The year was 1994, and the show was an act typical of Rudolf Stingel, who had already tweaked the art world with a deadpan step-by-step manual on how to make a Rudolf Stingel painting. This time he took aim at the countless statues of Buddha he had seen in fashionable homes.
"It seemed like an accessory you had to have to be part of an intellectual elite" said Mr. Stingel, whose conceptually playful work, which combines Pop Art's puckish humor with the serene and cerebral qualities of Minimalism, is now spread out in a new retrospective at the Whitney Museum of American Art. "I don't think it has anything to do with religion. It's pure decoration. It's a taste, a life-style."
But Mr. Stingel articulated this embrace by making his own Asian deity, one that blended the meditative Buddha with many-armed Hindu deities like Siva or Vishnu. In this new deity's six hands, Mr. Stingel placed the implements he cited in his earlier D.I.Y. manual: a brush, a squeegee, a scissors, a mixer and so on. Cast in rubber and made in 24 candy-bright colors, these gods of Stingelian creation became themselves an instant style-set collectable.

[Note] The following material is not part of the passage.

-0.166073, 13.033059], [0.696214, 2.129786, 12.398301], [2.077815, 4.423183, 11.711718], [0.696214, 6.730456, 11.051108], [2.078071, 0.747865, 10.440215], [0.696214, 3.052754, 9.779029], [2.07817, 5.346233, 9.094091], [0.696214, 7.644432, 8.460697], [2.077862, 1.67476, 7.856965], [0.696214, 3.999468, 7.143374], [2.077961, 6.246798, 6.456742], [0.696214, 0.31312, 5.87537], [3.459086, 4.892835, 16.166637], [4.84138, 0.790737, 17.340818], [3.456646, 3.039045, 17.939226], [4.84138, 5.405027, 18.461337], [3.466536, -0.628125, 19.168964], [4.84138, 1.69134, 19.910763], [3.438639, 4.025269, 20.47562], [4.84138, 6.329395, 21.112369], [3.464444, 1.155925, 0.395466], [4.84138, 3.471037, 1.016389], [3.456709, 5.796426, 1.581546], [4.84138, 8.090394, 2.333026], [3.464489, 2.03915, 3.045988], [4.84138, 4.437049, 3.556222], [3.457757, 6.682533, 4.159556], [4.84138, 2.582712, 5.324618], [4.84138, 7.161641, 15.617466], [3.45962, 1.232019, 15.042141], [4.84138, 3.47615, 14.342239], [3.459653, 5.802701, 13.632384], [4.84138, -0.166179, 13.033819], [3.459236, 2.129138, 12.39774], [4.84138, 4.423493, 11.710723], [3.459304, 6.730053, 11.051999], [4.84138, 0.746807, 10.440527], [3.459561, 3.053019, 9.779379], [4.84138, 5.347075, 9.093687], [3.459761, 7.643952, 8.459522], [4.84138, 1.673944, 7.860305], [3.458935, 3.998584, 7.143451], [4.84138, 6.245569, 6.453846], [3.459668, 0.317119, 5.874238], [6.223675, 4.892835, 16.166637], [7.602889, 0.795914, 17.343098], [6.226114, 3.039045, 17.939226], [7.603875, 5.435029, 18.453798], [6.216225, -0.628125, 19.168964], [7.609076, 1.685069, 19.912827], [6.244121, 4.025269, 20.47562], [7.609483, 6.32459, 21.097975], [6.218316, 1.155925, 0.395466], [7.610122, 3.458656, 1.003995], [6.226051, 5.796426, 1.581546], [7.607768, 8.085114, 2.322608], [6.218271, 2.03915, 3.045988], [7.60224, 4.435223, 3.542395], [6.225003, 6.682533, 4.159556], [7.609609, 2.58142, 5.316254], [7.603207, 7.164273, 15.618937], [6.223141, 1.232019, 15.042141], [7.606363, 3.476402, 14.347835], [6.223107, 5.802701, 13.632384], [7.604289, -0.166073, 13.033059], [6.223524, 2.129138, 12.39774], [7.604946, 4.423183, 11.711718], [6.223456, 6.730053, 11.051999], [7.60469, 0.747865, 10.440215], [6.223199, 3.053019, 9.779379], [7.604591, 5.346233, 9.094091], [6.223, 7.643952, 8.459522], [7.604898, 1.67476, 7.856965], [6.223825, 3.998584, 7.143451], [7.6048, 6.246798, 6.456742], [6.223092, 0.317119, 5.874238]]}}, {"cell": "Σ9(221) tilt boundary with one Mg", "site": "in place of one Pd, 0.2 Å from site 3, with like sites only 2.76 Å apart, 11 neighbours at 2.58–3.14 Å and the next at 3.68", "energy_from_the_grain_eV": -0.031, "k_mesh": [4, 4, 2], "energy_eV": -665566.0401522517, "stress_GPa": [[1.2252, -0.0, 0.0], [-0.0, 0.1604, -0.0398], [0.0, -0.0398, -0.5983]], "total_site_moment_bohr_magnetons": 0.0, "start_made_by": "relaxation in the learned potential PET-OMat", "start_angstrom": {"symbols": ["Pd", "Pd", "Pd", "Pd", "Pd", "Pd", "Pd", "Pd", "Pd", "Pd", "Pd", "Pd", "Pd", "Pd", "Pd", "Pd", "Pd", "Pd", "Pd", "Pd", "Pd", "Pd", "Pd", "Pd", "Pd", "Pd", "Pd", "Pd", "Pd", "Pd", "Pd", "Pd", "Pd", "Pd", "Pd", "Pd", "Pd", "Pd", "Pd", "Pd", "Pd", "Pd", "Pd", "Pd", "Pd", "Pd", "Pd", "Pd", "Pd", "Pd", "Pd", "Pd", "Pd", "Pd", "Pd", "Pd", "Pd", "Pd", "Pd", "Pd", "Pd", "Pd", "Pd", "Pd", "Pd", "Pd", "Pd", "Pd", "Pd", "Pd", "Pd", "Pd", "Pd", "Pd", "Pd", "Pd", "Pd", "Pd", "Pd", "Pd", "Mg", "Pd", "Pd", "Pd", "Pd", "Pd", "Pd", "Pd", "Pd", "Pd", "Pd", "Pd", "Pd", "Pd", "Pd", "Pd"], "cell": [[8.290332, 0.0, 0.0], [0.0, 8.290332, 0.0], [0.0, -0.829033, 21.45435]], "positions": [[0.700435, 4.846802, 16.150642], [2.072602, 0.851512, 17.323025], [0.710477, 3.094986, 18.001613], [2.077864, 5.482758, 18.422367], [0.687577, -0.581817, 19.125226], [2.080429, 1.699523, 19.921201], [0.69953, 4.060867, 20.497495], [2.077727, 6.366411, 21.08454], [0.696832, 1.153337, 0.391473], [2.079348, 3.466003, 1.013632], [0.695576, 5.815943, 1.581028], [2.077581, 8.102948, 2.334209], [0.696415, 2.054037, 3.033021], [2.078215, 4.434434, 3.548845], [0.695586, 6.672402, 4.155084], [2.077146, 2.577035, 5.316744], [2.066318, 7.147723, 15.646968], [0.69557, 1.191892, 15.025748], [2.08451, 3.460774, 14.310407], [0.687103, 5.790361, 13.657882], [2.076106, -0.193244, 13.041631], [0.69463, 2.091021, 12.38548], [2.079207, 4.404462, 11.698576], [0.694489, 6.71762, 11.074455], [2.076405, 0.720486, 10.420598], [0.694976, 3.034085, 9.781528], [2.07687, 5.337019, 9.098799], [0.695633, 7.627024, 8.451958], [2.076894, 1.662498, 7.847192], [0.695601, 3.990011, 7.147313], [2.077756, 6.232472, 6.452084], [0.69664, 0.305634, 5.864507], [3.459658, 4.873537, 16.145692], [4.846714, 0.851512, 17.323025], [3.459658, 3.07675, 17.959697], [4.841452, 5.482758, 18.422367], [3.459658, -0.578401, 19.142725], [4.838887, 1.699523, 19.921201], [3.459658, 4.061075, 20.473495], [4.84159, 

[-4.176, 11.708, -3.132], [-6.264, 7.381, -3.132], [0.0, 5.803, -3.132], [2.088, 7.381, -3.132], [-4.176, 4.429, -1.044], [-2.088, 8.96, -1.044], [-4.176, 10.334, -1.044], [2.088, 3.055, -1.044], [0.0, 4.429, -1.044], [-2.088, 3.055, -1.044], [-4.176, 5.803, 1.044], [-2.088, 7.381, 1.044], [-4.176, 11.708, 1.044], [-6.264, 7.381, 1.044], [0.0, 5.803, 1.044], [2.088, 7.381, 1.044], [-4.176, 4.429, 3.132], [-2.088, 8.96, 3.132], [-4.176, 10.334, 3.132], [2.088, 3.055, 3.132], [0.0, 4.429, 3.132], [-2.088, 3.055, 3.132], [-4.176, 5.803, 5.22], [-2.088, 7.381, 5.22], [-4.176, 11.708, 5.22], [-6.264, 7.381, 5.22], [0.0, 5.803, 5.22], [2.088, 7.381, 5.22], [-4.139, 10.348, 7.233], [-0.013, 4.39, 7.279], [-4.191, 4.421, 7.315], [-6.241, 8.972, 7.319], [-2.079, 8.948, 7.317], [-2.114, 2.992, 7.377], [-4.038, 11.928, 9.104], [-0.056, 5.879, 9.23], [-4.229, 5.798, 9.392], [-2.121, 7.398, 9.47], [-6.223, 7.62, 9.651], [2.111, 7.482, 9.671], [2.238, 4.683, 10.582], [-3.512, 10.47, 11.096], [-4.2, 4.004, 11.235], [-0.314, 4.543, 11.43], [-4.233, 8.191, 11.932], [-1.958, 8.654, 11.591], [-2.09, 2.738, 12.498], [-2.793, 5.829, 12.453], [-5.935, 5.718, 12.692], [1.18, 2.761, 12.832], [-0.463, 7.3, 12.822], [1.401, 5.805, 12.897], [-5.006, 10.204, 12.95], [-0.597, 0.61, 13.797], [-4.662, 3.655, 13.657], [-0.724, 5.027, 13.799], [-4.898, 7.887, 14.045], [-0.607, 2.812, 14.983], [-6.901, 7.093, 15.085], [-3.225, 10.09, 15.049], [-2.709, 4.243, 15.006], [-4.769, 5.692, 15.075], [0.988, 7.27, 15.179], [1.995, 4.302, 15.228], [-2.187, 7.173, 15.159], [-0.626, 4.996, 16.167], [-4.827, 7.883, 16.313], [-0.659, 0.546, 16.229], [-4.834, 3.428, 16.057], [1.45, 5.718, 17.421], [-2.724, 8.675, 17.366], [0.919, 2.666, 17.445], [-3.316, 5.625, 17.393], [-6.349, 5.714, 17.429], [-2.094, 2.886, 17.41], [-0.648, 7.179, 17.374], [-4.783, 10.146, 17.411], [-0.605, 9.448, 18.422], [3.551, 6.441, 18.564], [-0.631, 4.956, 18.539], [-4.779, 7.965, 18.634], [-2.728, 4.238, 19.708], [-6.889, 7.2, 19.723], [0.934, 7.168, 19.643], [-3.283, 10.056, 19.748], [2.001, 4.283, 19.766], [-2.188, 7.19, 19.658], [-4.788, 5.718, 19.725], [-0.647, 2.734, 19.735], [-4.84, 7.861, 20.972], [-0.682, 4.908, 20.901], [-4.801, 3.464, 20.742], [-0.587, 0.537, 20.898]]}, "structure_relaxed_in_r2scan": {"lattice_angstrom": [[4.176, 5.905, 0.0], [-8.351, 5.905, 0.0], [1.032, 2.37, 38.468]], "species": ["Ni", "Ni", "Ni", "Sc", "Sc", "Ni", "Sc", "Sc", "Ni", "Ni", "Ni", "Ga", "Sc", "Sc", "Ni", "Sc", "Ga", "Ni", "As", "Sc", "As", "Ga", "Sb", "Ga", "Ga", "Sb", "Ga", "Sb", "As", "As", "Ga", "As", "Ga", "Ga", "Ga", "Ga", "Ga", "Sb", "Sb", "Sb", "As", "Ga", "As", "Ga", "As", "Ga", "Ga", "Sb", "Ga", "Sb", "Ga", "Sb", "As", "Ga", "As", "Ga", "As", "Ga", "Ga", "Sb", "Ga", "Sb", "Ga", "Sb", "As", "Ga", "As", "Ga", "As", "Ga", "Ga", "Sb", "Ga", "Sb", "Ga", "Sb", "As", "As", "As", "Ga", "Ga", "Ga", "Ga", "Ga", "Ga", "Sb", "Sb", "Sb", "Sc", "As", "As", "As", "Ga", "Ni", "Sc", "Sc", "Sc", "Sc", "Ga", "Ni", "Ni", "Ga", "Ni", "Ni", "Ni", "Ni", "Ni", "Sc", "Ni", "Ni", "Sc", "Sc", "Sc", "Ni", "Ni", "Ni", "Ni", "Ni", "Ni", "Sc", "Sc", "Sc", "Sc", "Ni", "Ni", "Ni", "Ni", "Ni", "Ni", "Ni", "Ni", "Sc", "Sc", "Sc", "Sc", "Ni", "Ni", "Ni", "Ni", "Ni", "Ni"], "cartesian_positions_angstrom": [[-1.68, 4.788, -16.702], [0.413, 3.396, -16.541], [-3.71, 6.314, -16.513], [-3.241, 9.273, -16.433], [3.927, 6.315, -16.397], [-5.777, 7.831, -16.378], [0.808, 6.278, -16.391], [-4.191, 3.484, -16.282], [-1.668, 7.238, -15.472], [2.645, 4.102, -15.242], [-1.66, 2.609, -15.252], [-5.997, 5.668, -15.183], [-1.698, 5.092, -14.266], [0.939, 2.31, -14.253], [-1.945, 9.144, -14.022], [-4.14, 7.543, -14.03], [-3.88, 10.585, -13.844], [2.844, 6.506, -13.889], [1.004, 5.036, -13.894], [0.248, 7.675, -13.582], [-4.264, 4.612, -13.487], [-1.443, 2.887, -12.787], [-2.123, 7.623, -11.78], [-4.14, 11.74, -11.621], [-0.53, 5.213, -11.628], [-6.246, 7.551, -11.629], [-4.203, 5.889, -11.337], [1.838, 6.999, -11.116], [-4.128, 10.396, -9.452], [-4.141, 4.439, -9.341], [-2.075, 8.987, -9.469], [-0.037, 4.366, -9.34], [-6.211, 9.015, -9.459], [-2.086, 3.001, -9.306], [-4.14, 11.7, -7.324], [-0.024, 5.8, -7.294], [-4.181, 5.836, -7.279], [-2.083, 7.407, -7.353], [-6.257, 7.425, -7.349], [2.088, 7.332, -7.24], [-4.176, 4.429, -5.22], [-2.088, 8.96, -5.22], [-4.176, 10.334, -5.22], [2.088, 3.055, -5.22], [0.0, 4.429, -5.22], [-2.088, 3.055, -5.22], [-4.176, 5.803, -3.132], [-2.088, 7.381, -3.132], [-4.176, 11.708, -3.132], [-6.264, 7.381, -3.132], [0.0, 5.803, -3.132], [2.088, 7.381, -3.132], [-4.176, 4.429, -1.044], [-2.088, 8.96, -1.044], [-4.176, 10.334, -1.044], [2.088, 3.055, -1.044], [0.0, 4.429, -1.044], [-2.088, 3.055, -1.044], [-4.176, 5.803, 1.044], [-2.088, 7.381, 1.044], [-4.176, 11.708, 1.044], [-6.264, 7.381, 1.044], [0.0, 5.803, 1.044], [2.088, 7.381, 1.044], [-4.176, 4.429, 3.132], [-2.088, 8.96, 3.132], [-4.176, 10.334, 3.132], [2.088, 3.055, 3.132], [0.0, 4.429, 3.132], [-2.088, 3.055, 3.132], [-4.176, 5.803, 5.22], [-2.088, 7.381, 5.22], [-4.176, 11.708, 5.22], [-6.264, 7.381, 5.22], [0.0, 5.803, 5.22], [2.088, 7.381, 5.22], [-4.14, 10.351, 7.231], [-0.01, 4.381, 7.259], [-4.182, 4.423, 7.3], [-6.236, 8.968, 7.33], [-2.081, 8.949, 7.332], [-2.113, 2.986, 7.383], [-4.055, 11.919, 9.12], [-0.039, 5.862, 9.224], [-4.213, 5.788, 9.383], [-2.096, 7.39, 9.475], [-6.219, 7.597, 9.636], [2.101, 7.481, 9.666], [2.226, 4.642, 10.608], [-3.514, 10.468, 11.129], [-4.206, 4.03, 11.212], [-0.313, 4.535, 11.426], [-4.236, 8.175, 11.948], [-1.944, 8.652, 11.582], [-2.125, 2.738, 12.501], [-2.745, 5.827, 12.397], [-5.934, 5.726, 12.71], [1.157, 2.779, 12.902], [-0.471, 7.298, 12.838], [1.402, 5.797, 12.866], [-5.009, 10.193, 12.974], [-0.609, 0.627, 13.784], [-4.673, 3.644, 13.668], [-0.698, 5.014, 13.809], [-4.909, 7.884, 14.048], [-0.598, 2.811, 15.0], [-6.904, 7.07, 15.099], [-3.231, 10.095, 15.052], [-2.712, 4.269, 15.003], [-4.769, 5.698, 15.079], [0.97, 7.276, 15.187], [2.003, 4.325, 15.241], [-2.207, 7.174, 15.13], [-0.646, 5.011, 16.169], [-4.814, 7.883, 16.298], [-0.662, 0.545, 16.24], [-4.826, 3.437, 16.06], [1.449, 5.716, 17.425], [-2.721, 8.67, 17.353], [0.924, 2.659, 17.432], [-3.33, 5.626, 17.379], [-6.353, 5.714, 17.434], [-2.068, 2.897, 17.391], [-0.653, 7.178, 17.363], [-4.786, 10.14, 17.417], [-0.612, 9.452, 18.419], [3.553, 6.444, 18.564], [-0.634, 4.96, 18.534], [-4.78, 7.957, 18.618], [-2.725, 4.237, 19.699], [-6.889, 7.192, 19.721], [0.94, 7.163, 19.604], [-3.273, 10.048, 19.736], [1.994, 4.271, 19.753], [-2.19, 7.189, 19.63], [-4.788, 5.708, 19.72], [-0.636, 2.744, 19.719], [-4.814, 7.872, 20.94], [-0.68, 4.913, 20.89], [-4.781, 3.443, 20.736], [-0.592, 0.562, 20.889]]}}], "notes_on_the_results": {"notes": ["at electron barriers under 0.19 eV the Fermi level is inside r²SCAN's own conduction band, whose electrons may hold the barrier up", "in all of its cells the two crystals have mixed, so the interface isn't abrupt: the barrier there is that of the mixed layer found, and not of the contact's own crystal and face, and the interface energy includes the heat of that reaction, as far as this thin cell and short search let it go", "the search could add or remove atoms at the chemical potentials given, as if from a reservoir, and the interface energy includes what that gained; had the two crystals been their only source, with pure elements left over or the alloy's proportions shifted, the same cells would give 0.53 J/m², or less if those elements reacted in turn"]}, "run_times": ["structure search with the learned potential PET-MAD, 3 runs (141 to 206 atoms): 795 to 1,298 s each on 16 vCPUs (AMD EPYC).", "r²SCAN relaxation in our DFT code, 2 runs (200 to 206 atoms): 166 to 241 s each on 60 vCPUs (AMD EPYC, Intel Xeon).", "r²SCAN single point in our DFT code (206 atoms): 563 s on 60 vCPUs (AMD EPYC).", "r²SCAN single point in our DFT code, 2 runs (141 to 200 atoms): 161 to 227 s each on 60 vCPUs (AMD EPYC, Intel Xeon).", "r²SCAN relaxation in our DFT code (141 atoms): 484 s on 16 vCPUs (Intel Xeon)."]}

But there was a rub. The heavy bronze Buddha Mr. Stingel bought at a New York antiques store as a model for his deity proved to be irksomely persistent. Today, 13 years later, the 20-inch high statue is still sitting in Mr. Stingel's East Village apartment.
"I can't get rid of it," he said, "I have that Italian superstitious thing. I'm afraid that things will all go bad if I give it away. I'm damned to live with the thing for the rest of my life. I can't even put him away. If I put it in a dark corner, I think, 'No, he's going to get angry.' So he's always around."
Mr. Stingel's associations with Buddha are longstanding. As a boy in northern Italy, he played with the Buddha figurines that his father, who traveled to India for work, brought home as souvenirs. As a rebellious young man in the early 1970s, it was mandatory, he said, to profess an affinity for Buddhist practices: namely, to have a little shrine and practice meditation.
"You had to do it if you wanted to be cool," he said. "But we all faked it. It was all a lie-no one ever really meditated."